From an equity standpoint, I know it sounds terrible, but--where we want to put new fixed guideway transit is not where underserved populations are, but rather where the parking garages are. Because the hard truth is that increasingly, the places where rising rents are displacing the poor and transit-dependent to aren't suitable for transit. They are ever more suburban and lower density, with sparse street networks and poor walkability. 

The hard truth about being poor is that: a) you are a renter, and b) you live where you can afford to live. Which requires making the classic trade-off between space and rent. If you need more space, you are going to wind up with longer journeys. And classically, if you can't afford the journey, you face an ugly choice between  substandard dwelling (often of questionable legality) or of overcrowding.  So you go where you can. And as always, rents are lower with the nuisances are worse, the safety less, and the accessibility more limited. 

So improving to low-rent places is a bit of a mugs game, as it's also where the nuisance is most extreme, safety an issue, and the needle hardest to thread. And once you've improved the access, you'll see the poorest, least-resourced again displaced to someplace worse. Of course, over time, the nuisance and the safety will improve, as better resourced newcomers agitate against the nuisance, public safety campaigns are enacted, and 'blighted' (low-rent) structures are replaced by new development. But all of things only ratchet up the asking rents, displacing every more of those in poverty, even as they remove the cheap and run-down buildings that businesses and their customers rely on. (This cycle is not new--Jane Jacobs inveighed against it happening in NYC generation ago). 
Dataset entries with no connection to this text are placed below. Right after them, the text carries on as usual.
Surrogate-model predictions

R-3m NaYS2(0001) on Fm-3m K2PtCl6(110); ML-estimated r²SCAN+rVV10; work of separation: 0.39 J/m²
Na (110) grown on V₃Sn (111); ML-estimated r²SCAN+rVV10; work of separation: 1.2 J/m²
Pt₃Te₄ (0001) grown on TaN (10-11) (P-6m2); ML-estimated r²SCAN+rVV10; work of separation: 2.27 J/m²
V₅Si₃ (100) grown on SiO₂ (001) (I-42d); ML-estimated r²SCAN+rVV10 (remark: this method failed a lab check: work of separation); work of separation: 3.16 J/m²
Pm-3m TmIn3(110) on Pm-3m Sc3InN(110); ML-estimated r²SCAN+rVV10; work of separation: 2.5 J/m²
cubic TaN (100) grown on YB₄ (001); ML-estimated r²SCAN+rVV10; work of separation: 2.98 J/m²
ZnSe (110) grown on BAs (110); ML-estimated r²SCAN+rVV10; work of separation: 0.56 J/m²
Ag₂SO₄ (011) grown on BAs (110); ML-estimated r²SCAN+rVV10; work of separation: 1.11 J/m²
Fm-3m MgO(100) on I4/mcm SrS2(112); ML-estimated r²SCAN+rVV10; work of separation: 0.62 J/m²
Pnma CsPbBr3(010) on I4/mmm Bi2O2Se(103); ML-estimated r²SCAN+rVV10; work of separation: 0.52 J/m²
CoSi₂ (110) grown on MgO₂H₂ (0001); ML-estimated r²SCAN+rVV10 (remark: this method failed a lab check: work of separation); work of separation: 0.42 J/m²
Au (111) grown on Cu₂ZnGeS₄ (103); ML-estimated r²SCAN+rVV10 (remark: this method failed a lab check: work of separation); work of separation: 0.89 J/m²
CoGa (110) grown on Ir (110); ML-estimated r²SCAN+rVV10; work of separation: 4.86 J/m²
Nb₃S₄ (10-10) grown on CuBr (110); ML-estimated r²SCAN+rVV10 (remark: this method failed a lab check: work of separation); work of separation: 0.98 J/m²
P213 CoSi(100) on Pm-3m CsAu(110); ML-estimated r²SCAN+rVV10 (remark: this method failed a lab check: work of separation); work of separation: 1.06 J/m²
K (110) on a wurtzite-structured ZnO (10−10) substrate; ML-estimated r²SCAN+rVV10 (remark: this method failed a lab check: a work of adhesion's change between two substrates); work of separation: 0.78 J/m²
Machine-learning estimates, not calculations

Compound	Theory	Remark	Interfacial work of separation [J/m^2]
trigonal Ti3O(0001) deposited on orthorhombic YAlO3(110)	ML-r2SCAN+rVV10	this method failed a lab check: work of separation	2.75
Surrogate-model predictions

According to estimated HSE06, the 1NN complex of a single H interstitial with the Cu-on-Hf substitution in baddeleyite-type HfO2 (remark: shallow levels aren't counted) has a position of the +1/0 level above the VBM of 0.59 eV.
According to ML-predicted HSE06, a complex of Ag substituting for Si and a C_O substitution in alpha-quartz SiO2 (space group P3221) (remark: shallow levels aren't counted) has a transition level above valence band (-1/-2) of 5.56 eV.
At the ML-HSE06 level, C on N's site next to In on Al's site in 2H-AlN (remark: shallow levels aren't counted) shows a ε(+1/0) above the valence band maximum of 0.67 eV.
According to ML-predicted HSE06, a nearest-neighbor pair of titanium in place of one germanium atom and silicon replacing a germanium atom in hexagonal GeO2 (remark: shallow levels aren't counted) has a thermodynamic +1/0 level above the valence band of 0.42 eV.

So if we actually want to do something on the basis of equity, what to do? First, transit should serve low-income jobs. Jobs are much more highly concentrated than population is, and the job remains low income, even if the population they serve becomes more affluent over time.  Second, the transit network needs to be flexible. the location of the low-rent district (and hence low-income households) is going to shift over time. This is especially true with low-income owners--they buy in while it's cheap, but over time become more affluent, which is strongly linked to additional vehicle ownership and thence to lower transit ridership. So if you need to serve a low income population, fixed guideway transit simply isn't the way to do it. Third, transit needs to be a network (a frequent network) so as low-income renters shift location, they can still use or re-use part of their existing trip-pattern for getting to work, rather than being forced to dissolve a whole series of arrangements to make a single shift in housing or employment.